Stage director Arne Sierens on Compagnie Cecilia

Summary

Director Arne Sierens says the starting point for almost all his plays are character studies.

Compagnie Cecilia co-founder says he's not interested in mere storytelling

Arne Sierens cannot help but touch your soul. In 27 plays, written or directed by the master since 1982, he constantly succeeded in showing the beauty of disfigured personalities in the midst of an all-too-rough and all-too-recognisable reality.

But he does it with a smile. For an audience, it’s inevitable: you pity, empathise, commit, wallow in emotion and burst with laughter. “I keep on looking for the boundaries of the truth,” says the Flemish stage director and co-founder of Ghent’s Compagnie Cecilia.

Sierens is busy. He runs the company together with its other co-founder, actor Johan Heldenbergh. Only six months after the premiere of Cecilia’s Gloria, his newest work, Lacrima, is touring the country. Two weeks ago, he finished the script for Belgica, the new feature film by Flemish director Felix Van Groeningen, based on the history of Ghent’s famous rock’n’roll club Café Charlatan. Now Sierens is rehearsing Ensor, another new production featuring Heldenbergh and acrobats from Circus Ronaldo. In the meantime, Van Groeningen’s film The Broken Circle Breakdown, based on a 2008 Cecilia play, could get nominated for an Oscar.

I meet Sierens in the eye of the storm, on the terrace in front of Ghent’s Minard theatre. The statue of Romain Deconinck, beacon of Ghent’s working-class theatre, is watching us. I make the mistake of comparing the two.

▶ YOUR INSTRUCTIONS
Using the article on Arne Sierens and Compagnie Cecilia, answer these short questions:
(a) What does Sierens say is the starting point for almost all his plays?
(b) Which actor runs the company together with him?
(c) Whose statue is watching during the meeting on the terrace?

▶ DATASET
Ge substituting for P in Zn2PN3 [Cmc21] (1 in 6) was studied in DFT-r2SCAN (remark: doubtful: the moment doesn't fit the electron count, so bands are partly filled on this k-mesh), where its total magnetic moment per cell equals 0.528 Bohr magnetons and its maximum local spin moment equals 0.062 Bohr magnetons.
A vanadium dopant on a Zn site in sanmartinite (ZnWO4) (1/4 substitution) was studied in DFT-r2SCAN, where its total magnetic moment per cell equals 3 Bohr magnetons and its maximum local spin moment equals 2.356 Bohr magnetons.
Within DFT-HSE06, a Se dopant on an O site in VO2(R) (6.25% Se doping) is found to have a total magnetic moment per cell of 6 Bohr magnetons and a maximum local spin moment of 1.183 Bohr magnetons.
A Cl dopant on a Te site in Mo2Se3Te [P-6m2] (1/6 substitution) was studied in BEEF-vdW (remark: doubtful), where its total magnetic moment per cell equals 0.210 Bohr magnetons and its maximum local spin moment equals 0.052 Bohr magnetons.
A Pb dopant on an Al site in Y2InAlN4 [Pm] (1/4 substitution) was studied in DFT-PBEsol, where its total magnetic moment per cell equals 0.926 Bohr magnetons and its maximum local spin moment equals 0.188 Bohr magnetons.
Zn substituting for Bi in SrBi2O6 [P-31m] (1 in 6) was studied in DFT-r2SCAN, where its total magnetic moment per cell equals 3 Bohr magnetons and its maximum local spin moment equals 0.379 Bohr magnetons.
Se substituting for Cl in K2SCl6 [Fm-3m] (1 in 24) was studied in SCAN+rVV10, where its total magnetic moment per cell equals 1 Bohr magnetons and its maximum local spin moment equals 0.477 Bohr magnetons.
Within vdW-DF-cx, Sb substituting for Te (site 1 of 3) in MgCdSTe [P3m1] (1 in 12) (remark: doubtful: the moment doesn't fit the electron count, so bands are partly filled on this k-mesh) is found to have a total magnetic moment per cell of 0.556 Bohr magnetons and a maximum local spin moment of 0.118 Bohr magnetons.
A Cr dopant on a Se site (site 2 of 2) in gamma-InSe (1/14 substitution) was studied in rVV10, where its total magnetic moment per cell equals 4 Bohr magnetons and its maximum local spin moment equals 3.869 Bohr magnetons.
Within DFT (LDA), a neutral Ge vacancy in CuCrGeS4 [C2/m] (cell size N_atoms = 28) (remark: doubtful) is found to have a total magnetic moment per cell of 0.316 Bohr magnetons and a maximum local spin moment of 2.376 Bohr magnetons.
Within DFT-r2SCAN, a S dopant on a N site in CsCdN3O6 [R3] (8.33% S doping) is found to have a total magnetic moment per cell of 1 Bohr magnetons and a maximum local spin moment of 0.172 Bohr magnetons.
Within rVV10, a neutral Cr-on-Fe antisite in CrRuFeGe [R3m] (32-atom cell) (remark: doubtful: the moment doesn't fit the electron count, so bands are partly filled on this k-mesh) is found to have a total magnetic moment per cell of 0.896 Bohr magnetons and a maximum local spin moment of 1.892 Bohr magnetons.
A substitutional Ge dopant in gamma-Fe (1/27 substitution) was studied in r2SCAN+rVV10 (remark: doubtful), where its total magnetic moment per cell equals 71.69 Bohr magnetons.
Within r2SCAN+rVV10, an Al dopant on a Sn site in tetragonal SnTiO3 (10% Al doping) (remark: doubtful) is found to have a total magnetic moment per cell of 0.141 Bohr magnetons and a maximum local spin moment of 0.020 Bohr magnetons.
Within r2SCAN+D3(BJ), a Ga dopant on a Hg site in Mg2CdHgTe4 [P3m1] (1/4 substitution) (remark: doubtful: the moment doesn't fit the electron count, so bands are partly filled on this k-mesh) is found to have a total magnetic moment per cell of 0.556 Bohr magnetons and a maximum local spin moment of 0.120 Bohr magnetons.
A neutral N vacancy (next to 3 In, 2 Sc and 1 Y) in YScIn2N4 [P2/m] (cell size N_atoms = 32) was studied in r2SCAN+D3(BJ) (remark: doubtful), where its total magnetic moment per cell equals 0.334 Bohr magnetons and its maximum local spin moment equals 0.034 Bohr magnetons.
Within LAK, a neutral Li-on-W antisite in FrLiWO4 [I-4] (cell size N_atoms = 28) (remark: doubtful: the cell's symmetry or starting geometry may have kept it from a lower structure) is found to have a total magnetic moment per cell of 5 Bohr magnetons and a maximum local spin moment of 1.071 Bohr magnetons.
Within DFT-PBEsol, a Cd dopant on an In site (12-fold site) in DyCoIn5 [P4/mmm] (1/20 substitution) (remark: doubtful) is found to have a total magnetic moment per cell of 18.37 Bohr magnetons.
Within DFT-PBEsol, an Er dopant on a Nb site in palmierite-type Ba3Nb2O8 (1/4 substitution) is found to have a total magnetic moment per cell of 5 Bohr magnetons and a maximum local spin moment of 3.110 Bohr magnetons.
Within DFT-HSE06, an O dopant on a F site in RaMoF6 [R-3m] (1/18 substitution) is found to have a total magnetic moment per cell of 5 Bohr magnetons and a maximum local spin moment of 1.259 Bohr magnetons.
Within DFT-PBEsol, a Cl dopant on a F site (site 3 of 3) in SrCrF5 [C2/c] (1/20 substitution) is found to have a total magnetic moment per cell of 12 Bohr magnetons and a maximum local spin moment of 2.467 Bohr magnetons.
Rh substituting for Mo in scheelite-type SrMoO4 [I41/a] (25% Rh) was studied in DFT-r2SCAN, where its total magnetic moment per cell equals 1 Bohr magnetons and its maximum local spin moment equals 0.382 Bohr magnetons.
Within WC, a neutral H vacancy in kieserite-type H2NiSeO5 (cell size N_atoms = 36) is found to have a total magnetic moment per cell of 7 Bohr magnetons and a maximum local spin moment of 1.600 Bohr magnetons.
A Pb dopant on a Ga site in InMn2GaO6 [R3] (1/4 substitution) was studied in DFT-r2SCAN, where its total magnetic moment per cell equals 31 Bohr magnetons and its maximum local spin moment equals 3.804 Bohr magnetons.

▶ EXERCISE RESULT
(a) Character studies.
(b) Johan Heldenbergh.
(c) Romain Deconinck's.